Is a Different Type of Silicon Valley Possible?

DURHAM, N.C.—Downtown, sprawling factories are constant reminders of this city’s past life. A few decades ago these massive buildings were owned by tobacco companies and bustling with blue-collar workers. After the tobacco business contracted in the second half of the 20th century, and factory jobs disappeared or were relocated, the buildings—and much of Durham’s downtown—were abandoned.

Now, the city is in the midst of an ongoing, carefully orchestrated plan to boost the economy. These vast spaces are once again teeming with with jobs and workers, but of a completely different variety: white-collar entrepreneurs hoping to make Durham a major destination for start-up ventures.

This did not happen by chance. After the decline of Durham’s manufacturing, the city found itself in need of a revamped economy. Luckily, it had the tools to build one: massive amounts of open, unused office space thanks to the abandoned tobacco manufacturing plants, low (at the time) property prices, and proximity to illustrious academic institutions. So the local government started courting start-ups. In 2011 the city’s Chamber of Commerce launched programs providing free office space, wi-fi, and start-up advice to new companies. That same year the governor of North Carolina implemented a tax credit for developing businesses in the city, geared toward interactive digital media. The Chamber of Commerce has also offered monetary compensation for opening up businesses in the downtown district, and for creating jobs.

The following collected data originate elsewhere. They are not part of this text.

Learned estimates of DFT results for materials that may not exist (not calculations)

ML-r²SCAN run on Zn6Cu5Ga (P-3m1, no. 164) finished: plasma energy ħω_p (r2SCAN) = 8.28 eV
ML-r2SCAN, from the Fermi surface run on Ir2CrO7 (P21, no. 4) finished: average plasma frequency ωp = 1.53 eV
ML-r2SCAN+rVV10 run on In18Te9Se4O2 (R-3m, no. 166) finished: unscreened plasma frequency = 1.69 eV
ML-r²SCAN run on GaY2RhSc4 (R-3m, no. 166) finished: unscreened plasma frequency = 2.26 eV
ML-r²SCAN run on CuPd6Mn (Fm-3m, no. 225) finished: unscreened plasma frequency = 5.10 eV
ML-r²SCAN run on InMn5Y2B2 (P4/mbm, no. 127) finished: unscreened plasma frequency = 2.58 eV
ML-r²SCAN run on Y6Zn53CuRh (R-3m) finished: plasma energy ħω_p (r2SCAN) = 3.66 eV
ML-r²SCAN run on CuPt2La2 (P2/c, no. 13) finished: unscreened plasma frequency = 2.84 eV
At the ML-DFT-r2SCAN level, amorphous Se-Ge-Ti (33 at.% Ge and 24 at.% Ti, balance Se) (remark: a learned potential made the glass) shows a static dielectric constant of 21.3.
At the ML-DFT-r2SCAN level, non-crystalline Si-In-O (cation ratio Si:In = 69:31) (remark: a learned potential made the glass) shows a static dielectric constant of 6.67.
According to ML-DFT-r2SCAN, a NiB contact to β-Ga2O3 (001) has an interface energy of 1.25 J/m².
At the ML-DFT-r2SCAN level, Sr3Sn2B2 (I4/mmm) shows an estimated band gap of 0.00 eV.
According to ML-r2SCAN+rVV10, a Rh (111)/YSi (111) (CrB type) stack (remark: this method failed a lab check) has a work of separation of 4.07 J/m².
At the ML-DFT-r2SCAN level, LiSbO3 (lithium metaantimonate) (R-3) shows a static dielectric constant of 10.2.
At the ML-r2SCAN+rVV10 with HSE06 band edges level, cubic LaZn (100)/hexagonal BN (0001) (remark: this method failed a lab check) shows an electron barrier of 1.37 eV.
According to ML-DFT-HSE06, a (110)-oriented AgPtGaO4 surface (Imma) (from the bulk band edges) has an ionization energy of 6.14 eV.
According to ML-PBEsol with spin–orbit coupling, SrLi7In7Ga7 (I4mm) has a phonon-limited resistivity at 300 K of 28.1 μΩ cm.
At the ML-DFT-r2SCAN level, neutral V_Rh in Co3Rh4 (I4/mmm) (Rh-rich) shows a formation energy of 1.65 eV.
At the ML-r2SCAN+rVV10 level, AlCrO4F (P4_122) shows a bulk modulus of 71 GPa.
At the ML-DFT-PBEsol level, Zn2Si (Fm-3m) shows a shear modulus of 26.7 GPa.
At the ML-r2SCAN+rVV10 with HSE06 band edges level, Pm-3m HoTl(110) on Pnma La2TiO5(010) (remark: this method failed a lab check; 4f levels left out) shows an electron barrier of 0.56 eV.
According to ML-r2SCAN+rVV10, amorphous Si39.5Al2.5O8.1N49.8 (remark: a learned potential made the glass) has a Young's modulus of 238 GPa.
At the ML-r2SCAN+rVV10 level, a (010)-oriented LiVP2S6 surface (P2/c) (from the bulk band edges) shows an ionization energy of 6.01 eV.
According to ML-DFT-r2SCAN, the (001) surface of CuAuAl2Se4 (I-42m) has an ionization energy of 5.18 eV.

the hexagonal Sm (0001)/cubic Cu3TaS4 (110) interface was studied in ML-r²SCAN+rVV10 with HSE06 band edges (remark: this method failed a lab check; 4f levels left out), where its ΦBn equals 0.8 eV.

Surrogate-model predictions for known or invented materials.

| crystal | symmetry | theory | interband ε2 at 1.5 eV |
|---|---|---|---|
| Ca2Ru5GeP2 | P4/mbm | ML-r²SCAN | 13 |
| SrMgAuGe2 | I-4m2 | ML-r²SCAN | 14 |
| Sc4Fe7Mo6 | Im-3m | ML-r²SCAN | 35 |
| ScSi2Sb | P4/mmm | ML-r2SCAN+rVV10 | 30 |
| La2CoAuN | P4/mmm | ML-r²SCAN | 18 |
| Pa3OsC4 | Immm | ML-r²SCAN | 20 |
| Ba16Mg6Ga3SnPd6 | P3m1 | ML-r²SCAN | 17 |
| Ba3Rh4Sn4 | I-43m | ML-r²SCAN | 16 |
| Sr2Pt4Sn3In | P-4m2 | ML-r²SCAN | 19 |
| SnY4Pd5 | P4/mmm | ML-r²SCAN | 14 |
| Sr4NpSe5 | P-62m | ML-r2SCAN+rVV10 | 1.9 |
| GaMg3Pt | P2_1/m | ML-r²SCAN | 28 |
| YGa2Ge2 | I4/mmm | ML-r²SCAN | 35 |
| ZrTi3Sb2C2 | P3m1 | ML-r²SCAN | 23 |
| Zn7Sn | Fm-3m | ML-r²SCAN | 13 |
| La3PdAl3Ge2 | P-62m | ML-r²SCAN | 28 |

{"compound": "In2Ga2Sb3P", "space_group": "P-4m2", "system": "titanium-on-gallium substitution (TiGa), at the allowed chemical potentials that minimize its formation energy", "method": "ML-r²SCAN+rVV10 with HSE06 band edges", "remark": "further charges may be stable", "ΔEf(q = -1) with the Fermi energy at the VBM [eV]": 2.37}
{"compound": "TiNiIrGa", "space_group": "F-43m", "system": "missing titanium atom (VTi), at the allowed chemical potentials that minimize its formation energy", "method": "ML-r²SCAN with HSE06 band edges", "remark": "further charges may be stable", "ΔEf(q = -1) with the Fermi energy at the VBM [eV]": 2.41}
{"compound": "Ca2CdWO6", "space_group": "P21/c", "system": "dysprosium-on-cadmium substitution (DyCd), at the allowed chemical potentials that minimize its formation energy", "method": "ML-r²SCAN with HSE06 band edges", "remark": "further charges may be stable", "ΔEf(q = -1) with the Fermi energy at the VBM [eV]": 5.67}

In many ways the city’s push has been successful so far. It’s hard to keep count of the incubators, coworking spaces, networking groups, and facilities meant to cater to entrepreneurs. In turn, the city’s start-up community is producing highly-touted, award-winning companies; Durham-based start-ups won Google’s Demo Day pitch competition in both 2014 and 2015. American Underground (AU), one of the larger start-up incubators in the city and one of nine Google Tech Hubs throughout North America, has seen significant growth. The organization started by hosting 25 startups in 2012, and now has 10 times that number on its current roster. Its businesses have brought in over $29 million in funding and added more than 400 jobs to the local economy, according to the group’s most recent annual report.